■ TASK TO COMPLETE ■
Your answer should be only the lines below from the one with "energy gap 3.5 eV" to the one with "atom 24 A^3/atom", repeated exactly, ends included.

■ Collected data ■
DFT results

## Ag₂GeS₃ (Cc)
r2SCAN+rVV10 results
magnetic moment per atom: 0.00 Bohr magnetons per atom

## LaAlBr6 (P-1)
r²SCAN results
magnetic moment per atom: 0.00 Bohr magnetons per atom

## Ba₃O₄Pt (Pmm2)
HSEsol results
magnetic moment per atom: 0.00 Bohr magnetons per atom

## HfGeO4 (P2/c)
r²SCAN results
magnetic moment per atom: 0.00 Bohr magnetons per atom

## AgCd₁₂GdHg₂S₁₆ (I4̄2m)
r2SCAN+rVV10 results
remark: the magnetic order is undecided
magnetic moment per atom: 0.22 Bohr magnetons per atom

## MgS₁₀Sc₈Si (C2/m)
r²SCAN results
magnetic moment per atom: 0.00 Bohr magnetons per atom

## H₃LiO₆Sn₂ (Cm)
r2SCAN+rVV10 results
magnetic moment per atom: 0.00 Bohr magnetons per atom

## AuCs₂H₂ (Cmce)
r2SCAN+rVV10 results
magnetic moment per atom: 0.00 Bohr magnetons per atom

## LaNRu₂Sb (Cmcm)
r²SCAN results
magnetic moment per atom: 0.00 Bohr magnetons per atom

## K₂Se₂Zn (Ibam)
r2SCAN+rVV10 results
magnetic moment per atom: 0.00 Bohr magnetons per atom

## GaGdGe₆In₁₀Te₃₆ (P1)
r2SCAN+rVV10 results
remark: the magnetic order is undecided
magnetic moment per atom: 0.13 Bohr magnetons per atom

## PdPt2Au2 (Pmmn)
r²SCAN results
remark: the magnetic order is undecided
magnetic moment per atom: 0.06 Bohr magnetons per atom

## Se₅TeW₃ (Cmc2₁)
r2SCAN+rVV10 results
magnetic moment per atom: 0.00 Bohr magnetons per atom

## FeHfPt₂ (I4/mmm)
r²SCAN results
magnetic moment per atom: 0.71 Bohr magnetons per atom

## C₆Cl₆NaSc₇Ta₂ (C2/m)
r²SCAN results
magnetic moment per atom: 0.00 Bohr magnetons per atom

## BaCuFTe (P4/nmm)
r²SCAN results
magnetic moment per atom: 0.00 Bohr magnetons per atom

## Li4BaAl6O12 (I-43m)
r²SCAN results
magnetic moment per atom: 0.00 Bohr magnetons per atom

## Ba31O30(OH)Br (I4mm)
PBE0 results
magnetic moment per atom: 0.00 Bohr magnetons per atom

## C₄Hf₆Sn₃ (P6₃/mmc)
r²SCAN results
magnetic moment per atom: 0.00 Bohr magnetons per atom

## CaTaSiO4N (C2/c)
r²SCAN results
magnetic moment per atom: 0.00 Bohr magnetons per atom

## B₃BeBiO₇ (Pc)
HSE06 results
magnetic moment per atom: 0.00 Bohr magnetons per atom

## La₂S₃ (I4̄2d)
r2SCAN+rVV10 results
magnetic moment per atom: 0.00 Bohr magnetons per atom

## AsS₂Te (P1)
r2SCAN+rVV10 results
magnetic moment per atom: 0.00 Bohr magnetons per atom

## C₁₈Nb₆O₂Zr₁₃ (R3̄m)
r²SCAN results
magnetic moment per atom: 0.00 Bohr magnetons per atom

## Ba₂Ge₂O₇Pb (P1̄)
r2SCAN+rVV10 results
magnetic moment per atom: 0.00 Bohr magnetons per atom

## Co₂InZr₂ (P4/mbm)
r²SCAN results
magnetic moment per atom: 0.00 Bohr magnetons per atom

## Ir₃O₇ (C2/c)
r²SCAN results
magnetic moment per atom: 0.00 Bohr magnetons per atom

## Zr2MoBN2 (Cmcm)
r²SCAN results
magnetic moment per atom: 0.00 Bohr magnetons per atom

## Cu₂HgSeSnTe₃ (Cm)
r2SCAN+rVV10 results
magnetic moment per atom: 0.00 Bohr magnetons per atom

## Au₄C₆Nb₂Ta₇ (P2/m)
PBEsol results
magnetic moment per atom: 0.00 Bohr magnetons per atom

## BiCaCsMgTe (Pnma)
HSE06+D3 results
magnetic moment per atom: 0.00 Bohr magnetons per atom

## Si7C6 (P-4m2)
r²SCAN results
magnetic moment per atom: 0.00 Bohr magnetons per atom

Computed values

formula & space group & case & theory & remark & result \\
\hline
(001) Mo3Al2C surface & P4132, no. 213 & film thickness 6.8 Å & r²SCAN+SOC & - & electronic DOS in a window of about ±0.2 eV centered on the Fermi energy 0.630 states/eV per atom \\
Mn3FeAl4 & P4/mmm & Os substituting for Fe, 1 in 4 & DFT-r2SCAN & doubtful & electronic DOS in a window of about ±0.4 eV centered on the Fermi energy 0.648 states/eV per atom; spin polarization ratio near the Fermi energy -32.83 %; net spin magnetic moment per cell 32.43 μB; highest spin magnetic moment among all atomic sites 2.823 μB \\
ZrPt7Ge2 & I4/mmm, no. 139 & - & MACE-MPA-0 (machine-learned potential) & - & C44 65.26 GPa; Poisson's ratio (Hill) 0.362; aggregate compressional wave velocity VP 4.128 km s⁻¹; transverse sound velocity vt of the polycrystalline aggregate 1.922 km s⁻¹; Debye characteristic temperature from elastic data 252.0 K \\
InCoF6 & R-3, no. 148 & - & DFT-HSE06 & - & highest spin magnetic moment among all atomic sites 3.337 μB \\
MgZrPtAg & F-43m, no. 216 & - & DFT (LDA) & doubtful: it includes the strain energy of another functional's geometry & formation energy from the elements -0.6 eV/atom \\
MgCdZn2O4 & Cmmm & N substituting for O (next to 2 Cd, 2 Mg and 2 Zn), 1 in 16 & PBE0 & doubtful & theoretical largest gap near EF 1.987 eV \\
Y4SnSbSeS & P2/m & - & DFT-HSE06 & - & electronic DOS in a window of about ±0.4 eV centered on the Fermi energy 0.253 states/eV per atom; Hill shear modulus 43.34 GPa; isotropic Young's modulus in the Voigt–Reuss–Hill (VRH) scheme 107.4 GPa; frequency of the highest optical mode at Γ in the computed cell 224.5 cm-1; mixing energy relative to Y4SnSbSe2 and Y4SnSbS2 in the P2/m structure 0.969 meV/atom; Poisson's ratio (Hill) 0.239 \\
(100) Co4Ni3 surface & Immm, no. 71 & film thickness 6.1 Å & vdW-DF2 & - & theoretical electronic band gap 0.0 eV \\
Ba2N6BrCl & Pm, no. 6 & - & mBEEF & - & energy at which optical absorption first reaches 10 per micrometre 5.009 eV; reflectance at 589 nm 9.814 %; index of refraction n for 589 nm light 1.912; k at 589 nm 0.000; index of refraction n for 193 nm light 0.925; k at 193 nm 0.974 \\
beta-iron disilicide & - & Bi-for-Si substitution (BiSi) (site 1 of 2), on 1 of 16 sublattice sites & BEEF-vdW & doubtful: the moment doesn't fit the electron count, so bands are partly filled on this k-mesh & net spin magnetic moment per cell 0.859 μB; highest spin magnetic moment among all atomic sites 0.293 μB \\
(11-20) Zr2NiP2 surface & P63/mmc, no. 194 & film thickness 3.7 Å & MACE-MPA-0 (machine-learned potential) & - & γ_surf 1.8 J m-2 \\
CdSn2S3 & Imm2, no. 44 & - & mBEEF & - & theoretical smallest direct gap 0.975 eV \\
(110) CrPd4 surface & I4/m, no. 87 & film thickness 12.9 Å & MACE-MPA-0 (machine-learned potential) & not the ground state & γ_surf 1.7 J m-2 \\
AlGa5Si6P6 & Cm, no. 8 & - & r²SCAN+D4 & doubtful & electron effective mass 0.34 mₑ \\
Pt (platinum) & - & substitutional Fe impurity (FePt), on 1 of 27 sublattice sites & DFT-PBEsol & doubtful & electronic DOS in a window of about ±0.4 eV centered on the Fermi energy 1.368 states/eV per atom; net spin magnetic moment per cell 5.299 μB \\
Zr2TiCo3Cu6 & Fmmm, no. 69 & - & BEEF-vdW & - & electronic DOS in a window of about ±0.4 eV centered on the Fermi energy 0.431 states/eV per atom; mixing energy relative to ZrCoCu2 and TiCoCu2 in the I4/mmm structure 8.242 meV/atom \\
DFT results

* CuInSiTe$_4$ (I$\bar{4}$, No. 82): HSE06 volume per atom 32 A^3/atom
* KMgBi (P4/nmm), at 8 GPa: r2SCAN unit cell dimension a 4.588 Å, lattice constant c 7.742 Å, theoretical density 5.552 g/cm³, mean distance to the closest neighbouring atom 3.006 Å, minimum first-shell coordination distance d$_{min}$ of K 3.303 Å, distance from K to its farthest first-shell neighbor 3.570 Å; vs expt.: KMgBi (P4/nmm) at ambient pressure: a = 4.881, c = 8.382 Å
* Br$_3$H$_2$I$_2$In (P1, No. 1): HSE06+D3(BJ) theoretical energy gap 3.5 eV
* HfSnS2Te2 (P3m1), +1% uniaxial strain along [11-20]: MS-B86bl DOS within ~0.2 eV of E$_F$ 0.208 states/eV per atom
* AgBTe$_2$ (I$\bar{4}$2d, No. 122): HSE06 volume per atom 24 A^3/atom
* Al5As3Sb2 (R3m), on the lattice of Ga5As3Sb2: r2SCAN mean distance to the closest neighbouring atom 2.493 Å, ⟨d$_{NN}$⟩ (Al site, 4-fold coordination) 2.540 Å
* Cu$_2$Ir$_2$Ni (C2/m, No. 12): HSE03 theoretical energy gap 0.0 eV
* S$_4$SnTi (P3m1, No. 156), (0001)-plane biaxial strain: -3%: PBEsol+DMFT largest long-lived d-shell local moment in the paramagnetic state 0.000 μ_B, maximum equal-time d-shell moment 1.437 μ_B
PbFe₃O(PO₄)₃ (P2₁/m); r²SCAN+U; electron DOS effective mass 5.3 m0; electron effective density of states (Nc) at 300 K 3.1e+20 cm⁻³; separation between the lowest conduction band and the next one of the same spin 0.00 eV; ΔE from CBM to opposite-spin CBM 0.63 eV; hole effective mass 2.8 m0; valence band DOS mass 3.2 m0
CsAgMnCl₄ (P2₁/m); r²SCAN+U+rVV10; electron DOS effective mass 0.47 m0; electron effective density of states (Nc) at 300 K 8e+18 cm⁻³; separation between the lowest conduction band and the next one of the same spin 0.60 eV; hole effective mass 2.8 m0; valence band DOS mass 7.8 m0; hole effective density of states (Nv) at 300 K 5.4e+20 cm⁻³
Hg₃GeS₂F₆ (C2/m); r²SCAN; electron DOS effective mass 0.62 m0; electron effective density of states (Nc) at 300 K 1.2e+19 cm⁻³; energy distance from the lowest conduction band to the next 1.88 eV; hole effective mass 2.8 m0; valence band DOS mass 4.7 m0; hole effective density of states (Nv) at 300 K 2.5e+20 cm⁻³
ZrH₂Te (R3m); r²SCAN; electron DOS effective mass 1.3 m0; electron effective density of states (Nc) at 300 K 3.5e+19 cm⁻³; energy distance from the lowest conduction band to the next 0.98 eV; hole effective mass 0.30 m0; valence band DOS mass 1.3 m0; hole effective density of states (Nv) at 300 K 3.8e+19 cm⁻³
Cs₂PtBrCl₅ (I4mm); r²SCAN+rVV10; electron DOS effective mass 0.89 m0; electron effective density of states (Nc) at 300 K 2.1e+19 cm⁻³; energy distance from the lowest conduction band to the next 0.71 eV; hole effective mass 4.6 m0; valence band DOS mass 7.6 m0; hole effective density of states (Nv) at 300 K 5.2e+20 cm⁻³
K3Hg(NO2)4(NO3) (Pnma); r²SCAN; electron DOS effective mass 18 m0; electron effective density of states (Nc) at 300 K 1.9e+21 cm⁻³; energy distance from the lowest conduction band to the next 0.00 eV; hole effective mass 12 m0; valence band DOS mass 12 m0; hole effective density of states (Nv) at 300 K 1e+21 cm⁻³
Y₆TcO₁₂ (R-3); r²SCAN; electron DOS effective mass 5.5 m0; electron effective density of states (Nc) at 300 K 3.2e+20 cm⁻³; separation between the lowest conduction band and the next one of the same spin 0.00 eV; ΔE from CBM to opposite-spin CBM 0.41 eV; hole effective mass 8.2 m0; valence band DOS mass 11 m0
LaCrF₆ (Fm-3m); r²SCAN+U; electron DOS effective mass 28 m0; electron effective density of states (Nc) at 300 K 3.6e+21 cm⁻³; separation between the lowest conduction band and the next one of the same spin 0.00 eV; hole effective mass 15 m0; valence band DOS mass 36 m0; hole effective density of states (Nv) at 300 K 5.4e+21 cm⁻³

■ OUTPUT FOR THIS TASK ■
* Br$_3$H$_2$I$_2$In (P1, No. 1): HSE06+D3(BJ) theoretical energy gap 3.5 eV
* HfSnS2Te2 (P3m1), +1% uniaxial strain along [11-20]: MS-B86bl DOS within ~0.2 eV of E$_F$ 0.208 states/eV per atom
* AgBTe$_2$ (I$\bar{4}$2d, No. 122): HSE06 volume per atom 24 A^3/atom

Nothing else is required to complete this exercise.